The song’s Promises message is part of an Oxfam campaign to draw attention to the 40 years of broken promises
by world leaders who are due to meet at the G8 Summit in Canada next month. In 1970, rich countries promised to give 0.7% of
their income as aid to help poor countries combat poverty and hire doctors, nurses and teachers. In 2005, after their meeting
in Gleneagles, Scotland, G8 leaders promised to give an extra $50 billion in aid by 2010 – half of it to Africa. These promises
have been broken.
Recalling growing up in Glasgow, Kerr said: “We were always made aware how you had to appreciate
the doctors and you had to appreciate the nurses because they were vital. I remember my brothers both being born at home. I am the
eldest – I remember it was such a big deal. It was very nervous for everyone involved. It’s too hard to accept; it’s too hard to
imagine that a thousand women a day can die giving birth. It’s absolutely unacceptable and it needs to be put right."

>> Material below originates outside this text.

Computed values

GGA-PBE predicts that CuMg2 (Fddd, No. 70) has an enthalpy of formation of -0.12 eV per atom. Measurements on it find a formation enthalpy of -28.8 kJ/mol (298 K). r2SCAN meta-GGA gives Ag7O8 (Fm-3m) an enthalpy of formation of -0.10 eV per atom. r2SCAN meta-GGA gives B4Os2Rh3Y2 (Fmmm, No. 69) an enthalpy of formation of -0.65 eV per atom. GGA-PBE gives Na2Se3Zr (C2/m, No. 12) an enthalpy of formation of -1.31 eV per atom. r2SCAN meta-GGA gives Ti2VMnOs4 (I4/mmm) an enthalpy of formation of -0.51 eV per atom. r2SCAN meta-GGA gives La2Ni3Pb2 (R-3m, No. 166) an enthalpy of formation of -0.33 eV per atom. r2SCAN+U+rVV10 predicts that H6MoO6Rh (R3, No. 146) has an enthalpy of formation of -1.22 eV per atom. r2SCAN+rVV10 gives KLiO5Si2 (P21, No. 4) an enthalpy of formation of -2.84 eV per atom. r2SCAN+rVV10 gives Ge2I5K (I4/mcm, No. 140) an enthalpy of formation of -0.60 eV per atom. GGA-PBE gives B2 PtSc (Pm-3m, No. 221) an enthalpy of formation of -1.22 eV per atom. Measurements on it find a formation enthalpy of -209.6 kJ/mol, or -1.086 eV/atom. r2SCAN+rVV10 gives Mg3MnO4 (Pm-3m) an enthalpy of formation of -2.72 eV per atom. r2SCAN+U gives CrO2 (Cmcm) an enthalpy of formation of -1.96 eV per atom. Measurements on CrO2 (P42/mnm) find a formation enthalpy of -139.2 kcal/mol (298 K). r2SCAN meta-GGA gives O6V2W (P-31m, No. 162) an enthalpy of formation of -2.52 eV per atom. r2SCAN+U gives IrMg2NiO6 (R3, No. 146) an enthalpy of formation of -1.80 eV per atom. r2SCAN meta-GGA predicts that Ca2LuO6Os (P21/c, No. 14) has an enthalpy of formation of -2.76 eV per atom. r2SCAN+rVV10 gives Cu2KNbS4 (Ama2, No. 40) an enthalpy of formation of -0.98 eV per atom. r2SCAN meta-GGA gives HfMg (Pm-3m, No. 221) an enthalpy of formation of 0.21 eV per atom. r2SCAN+rVV10 gives Au3Cs3Li2S4 (P2/m, No. 10) an enthalpy of formation of -0.98 eV per atom. GGA-PBE gives AgAsCsRh (P4/nmm, No. 129) an enthalpy of formation of -0.35 eV per atom. HSE06+D3 gives I4PdPt (R32, No. 155) an enthalpy of formation of -0.13 eV per atom. r2SCAN+rVV10 gives SbTe2 (C2/m, No. 12) an enthalpy of formation of -0.07 eV per atom. r2SCAN meta-GGA gives AlSiTi (Cmcm, No. 63) an enthalpy of formation of -0.50 eV per atom. r2SCAN meta-GGA predicts that AgBBaS3 (P-6, No. 174) has an enthalpy of formation of -1.09 eV per atom. r2SCAN meta-GGA predicts that BrEu2N (P63/mmc, No. 194) has an enthalpy of formation of -1.60 eV per atom.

Everyone can make a difference
A video made to accompany the song includes a request to sign Oxfam’s Health and Education For All pledge, which
demands that world leaders keep their promises to support health systems in poor countries and to make health care free for
pregnant women and children.
"It’s often difficult for individuals to think how they can make a difference. Sometimes it seems too overwhelming but everyone
knows that you can put pressure on the politicians, and there are a lot of politicians wanting to make a difference, but they
need to be pushed" said Kerr.
"Get motivated, make your view known. Eventually they have to listen to you. People can make a difference if they take
the action at the end of this video."